Sec. 4.31 completely eliminates state mitigation requirements for isolated streams (that is, streams that fall outside federal Clean Water Act permitting jurisdiction).

Sec. 4.37 makes changes to riparian buffer rules. The provision requires the buffer on an intermittent stream to be measured from the center of the stream rather than normal high water level. The most significant change allows unlimited development in a riparian buffer as long as the project complies with state stormwater requirements. The change appears as an amendment to a stormwater statute and does not directly refer to riparian buffer rules adopted by the Environmental Management Commission. Other bills that propose changes to riparian buffer requirements specifically list the rules affected — such as the Neuse River and Jordan Lake rules.  Since this provision makes no reference to the riparian buffer rules, it may be intended to apply only to buffers required under the state’s minimum stormwater standards and local stormwater ordinances. It isn’t clear.

The bill also includes several provisions that appeared earlier in other Senate bills. Sec. 4.1 makes another run at putting environmental audit/self-disclosure immunity into state law. The Senate had included those same provisions in Senate Bill 453; see an earlier  post for more detail. Sec. 4.3 and Sec. 4.4 repeat limitations on state adoption and enforcement of federal air quality standards already approved by the Senate in Senate Bill 303; see previous posts  here and here.

The extensive Senate changes to House Bill 765 mean the bill now goes back to the House for a vote on concurrence. If the House refuses to accept all of the Senate changes, the bill goes to a conference committee. The General Assembly will be back in session this week, but it isn’t clear what priority the House will give H 765.
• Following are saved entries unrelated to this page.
Computed values

Within DFT (r2SCAN), Pd3Bi2S2 [I213] is found to have a plasma frequency of 3.4 eV, an rms electron speed at E_F of 0.65 ×10⁶ m/s, a N(E_F) for both spins of 0.22 per eV per atom, an EPC constant λ of 0.38, an electron–phonon transport coupling constant λ_tr of 0.38 and an energy below which phonons contribute 50% of the transport coupling constant λ_tr of 6.8 meV.
Within PBEsol+SOC, Sc2Ni2Sn [P4/mbm] is found to have a Drude plasma frequency in the a direction of 3.2 eV and an ω_p (E ∥ c) of 5.8 eV.
LaNi₂GeAs [P4/nmm, No. 129] was studied in DFT (r2SCAN), where its plasma frequency equals 4.4 eV, its rms electron speed at E_F equals 0.51 ×10⁶ m/s, its N(E_F) for both spins equals 0.48 per eV per atom, its EPC constant λ equals 0.44, its electron–phonon transport coupling constant λ_tr equals 0.46 and its energy below which phonons contribute 50% of the transport coupling constant λ_tr equals 13 meV.
ThCu₂Si₂ [I4/mmm, No. 139] was studied in DFT (r2SCAN), where its plasma frequency equals 3.7 eV, its rms electron speed at E_F equals 0.57 ×10⁶ m/s, its N(E_F) for both spins equals 0.27 per eV per atom, its EPC constant λ equals 0.30, its electron–phonon transport coupling constant λ_tr equals 0.31 and its energy below which phonons contribute 50% of the transport coupling constant λ_tr equals 13 meV.
Within DFT (r2SCAN), Nb4CoSi [P4/mcc] is found to have a Drude plasma frequency in the a direction of 2.5 eV and an ω_p (E ∥ c) of 3.1 eV.
Within DFT-PBEsol, Sr₅Rh₁₄B₁₀ [Fmmm, No. 69] is found to have a plasma frequency of 2.4 eV, an rms electron speed at E_F of 0.40 ×10⁶ m/s, a N(E_F) for both spins of 0.19 per eV per atom, an EPC constant λ of 0.16, an electron–phonon transport coupling constant λ_tr of 0.14 and an energy below which phonons contribute 50% of the transport coupling constant λ_tr of 22 meV.
ZrPtCu₄ [F4̄3m, No. 216] was studied in DFT (r2SCAN), where its plasma frequency equals 2.6 eV, its rms electron speed at E_F equals 0.41 ×10⁶ m/s, its N(E_F) for both spins equals 0.21 per eV per atom, its EPC constant λ equals 0.13, its electron–phonon transport coupling constant λ_tr equals 0.13 and its energy below which phonons contribute 50% of the transport coupling constant λ_tr equals 14 meV.
rocksalt HfN [Fm3̄m, No. 225] was studied in DFT (r2SCAN), where its plasma frequency equals 9.3 eV, its rms electron speed at E_F equals 1.14 ×10⁶ m/s, its electron–phonon coupling-weighted log-average phonon energy ħω_log equals 22 meV, its coupling-weighted RMS phonon energy equals 35 meV, its electron-phonon coupling constant λ times mean square phonon energy equals 1200 meV² and its median phonon energy weighted by α²F(ω)/ω equals 17 meV. Experimentally, HfN (Fm-3m) has a plasma energy of 8.01 eV (film, 295 K, Drude-Lorentz fit to published optical spectra).
Pt₅InAs [P4/mmm, No. 123] was studied in PBEsol+SOC, where its plasma frequency equals 2.8 eV, its rms electron speed at E_F equals 0.63 ×10⁶ m/s, its electron–phonon coupling-weighted log-average phonon energy ħω_log equals 11 meV, its coupling-weighted RMS phonon energy equals 13 meV, its electron-phonon coupling constant λ times mean square phonon energy equals 19 meV² and its median phonon energy weighted by α²F(ω)/ω equals 11 meV.
Within DFT (r2SCAN), eta2-CuAl is found to have a plasma frequency of 6.8 eV, an rms electron speed at E_F of 1.12 ×10⁶ m/s, a N(E_F) for both spins of 0.19 per eV per atom, an EPC constant λ of 0.20, an electron–phonon transport coupling constant λ_tr of 0.20 and an energy below which phonons contribute 50% of the transport coupling constant λ_tr of 21 meV.
BaCuIn₂Sn [I4mm, No. 107] was studied in PBEsol+SOC, where its Drude plasma frequency in the a direction equals 5.0 eV and its ω_p (E ∥ c) equals 3.8 eV.
Within DFT (r2SCAN), NbRh₃Ga₂ [P4/mmm, No. 123] is found to have a Drude plasma frequency in the a direction of 5.4 eV and an ω_p (E ∥ c) of 5.1 eV.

orthorhombic VMo11 (001) surface (space group Immm), thickness t = 6.6 Å by PET-MAD-S 1.6 (machine-learned potential) → specific surface energy 2.99 J/m^2
CdHg4STe4 (space group Imm2), (100) surface, 6.8 Å film by PBEsol → specific surface energy 0.22 J/m^2
orthorhombic FeNi5 (010) surface (space group Cmmm), thickness t = 15.6 Å by r²SCAN (remark: doubtful: it includes the strain energy of another functional's geometry) → specific surface energy 2.50 J/m^2
cubic WMo (111) surface (space group Fd-3m), thickness t = 14.5 Å by r²SCAN+SOC → specific surface energy 3.71 J/m^2
orthorhombic Ag3BrI2 (010) surface (space group Imm2), thickness t = 13.5 Å by LDA (remark: doubtful: it includes the strain energy of another functional's geometry) → specific surface energy 0.13 J/m^2
hcp gold (11-20) surface, thickness t = 4.3 Å by HSE06 (remark: doubtful: it includes the strain energy of another functional's geometry) → specific surface energy 1.01 J/m^2 [measured: Au (fcc, Fm-3m): mean surface energy = 1.4 J/m²]
Mg4Pt2GaSi (space group P-6m2), (11-20) surface, 8.6 Å film by PBEsol → specific surface energy 1.23 J/m^2
orthorhombic LuAu3 (100) surface (space group Pmmn), thickness t = 4.9 Å by PBEsol → specific surface energy 1.05 J/m^2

DFT results

Formula, Space group, Method, Result
Li2SbPO2F6, "P1, #1", DFT (r2SCAN), antimony 5s occupation number per atom 1.6; mean energy of the filled antimony 5s states measured from the valence band edge -5.28 eV; antimony 5p occupation number per atom 1.2; mean energy of the filled antimony 5p states measured from the valence band edge -3.81 eV; phosphorus 3p occupation number per atom 1.0; mean energy of the filled phosphorus 3p states measured from the valence band edge -5.61 eV
Pd2Li6O7, "P-1, #2", DFT (r2SCAN), palladium 4d occupation number per atom 7.9; mean energy of the filled palladium 4d states measured from the valence band edge -3.84 eV; oxygen 2p occupation number per atom 5.1; mean energy of the filled oxygen 2p states measured from the valence band edge -2.59 eV
GaBiO3, "Pnma, #62", DFT (r2SCAN), gallium 4p occupation number per atom 0.8; mean energy of the filled gallium 4p states measured from the valence band edge -4.64 eV; oxygen 2p occupation number per atom 5.0; mean energy of the filled oxygen 2p states measured from the valence band edge -2.92 eV
PbGeO3, Pm-3m, DFT (r2SCAN), lead 6s occupation number per atom 1.9; mean energy of the filled lead 6s states measured from the valence band edge -5.01 eV; lead 6p occupation number per atom 0.8; mean energy of the filled lead 6p states measured from the valence band edge -3.47 eV; germanium 4s occupation number per atom 0.6; mean energy of the filled germanium 4s states measured from the valence band edge -8.61 eV
CrPbO3, "Pm-3m, #221", r2SCAN+U, oxygen 2p occupation number per atom 4.9; O 2p-band center vs. EF (occupied states) -3.17 eV
Ho2CdGe2, P4/mbm, DFT (r2SCAN), holmium 5d occupation number per atom 2.3; Ho 5d-band center vs. EF (occupied states) -2.45 eV; cadmium 4d occupation number per atom 9.9; Cd 4d-band center vs. EF (occupied states) -9.24 eV; germanium 4s occupation number per atom 1.4; Ge 4s-band center vs. EF (occupied states) -9.02 eV
MgCrPt6, P4/mmm, DFT (r2SCAN), chromium 3d occupation number per atom 4.9; Cr 3d-band center vs. EF (occupied states) -2.10 eV; platinum 5d occupation number per atom 9.0; Pt 5d-band center vs. EF (occupied states) -3.51 eV
NiFeLa2Ge4, "Amm2, #38", DFT (r2SCAN), nickel 3d occupation number per atom 8.9; Ni 3d-band center vs. EF (occupied states) -2.13 eV; germanium 4s occupation number per atom 1.4; Ge 4s-band center vs. EF (occupied states) -8.83 eV; germanium 4p occupation number per atom 2.8; Ge 4p-band center vs. EF (occupied states) -3.02 eV
Pt7Y3Si4, "C2/m, #12", DFT (r2SCAN), yttrium 4d occupation number per atom 2.2; Y 4d-band center vs. EF (occupied states) -3.37 eV; platinum 5d occupation number per atom 9.0; Pt 5d-band center vs. EF (occupied states) -4.08 eV; silicon 3p occupation number per atom 2.9; Si 3p-band center vs. EF (occupied states) -4.36 eV
Ga3Pd4Ba2Ge, "P-4m2, #115", DFT (r2SCAN), barium 5p occupation number per atom 5.9; Ba 5p-band center vs. EF (occupied states) -13.32 eV; palladium 4d occupation number per atom 9.3; Pd 4d-band center vs. EF (occupied states) -3.20 eV; gallium 4s occupation number per atom 1.4; Ga 4s-band center vs. EF (occupied states) -6.19 eV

The Battle Over Riparian Buffers

June 22, 2015. An earlier post  described  changes to state  buffer rules proposed in House Bill 760 (Regulatory Reform Act of 2015).  Last week, the North Carolina Senate put its own set of buffer changes into House Bill 44 (Local Government Regulatory Reform). The buffer provisions added by the Senate look very different from those approved by the House in H 760.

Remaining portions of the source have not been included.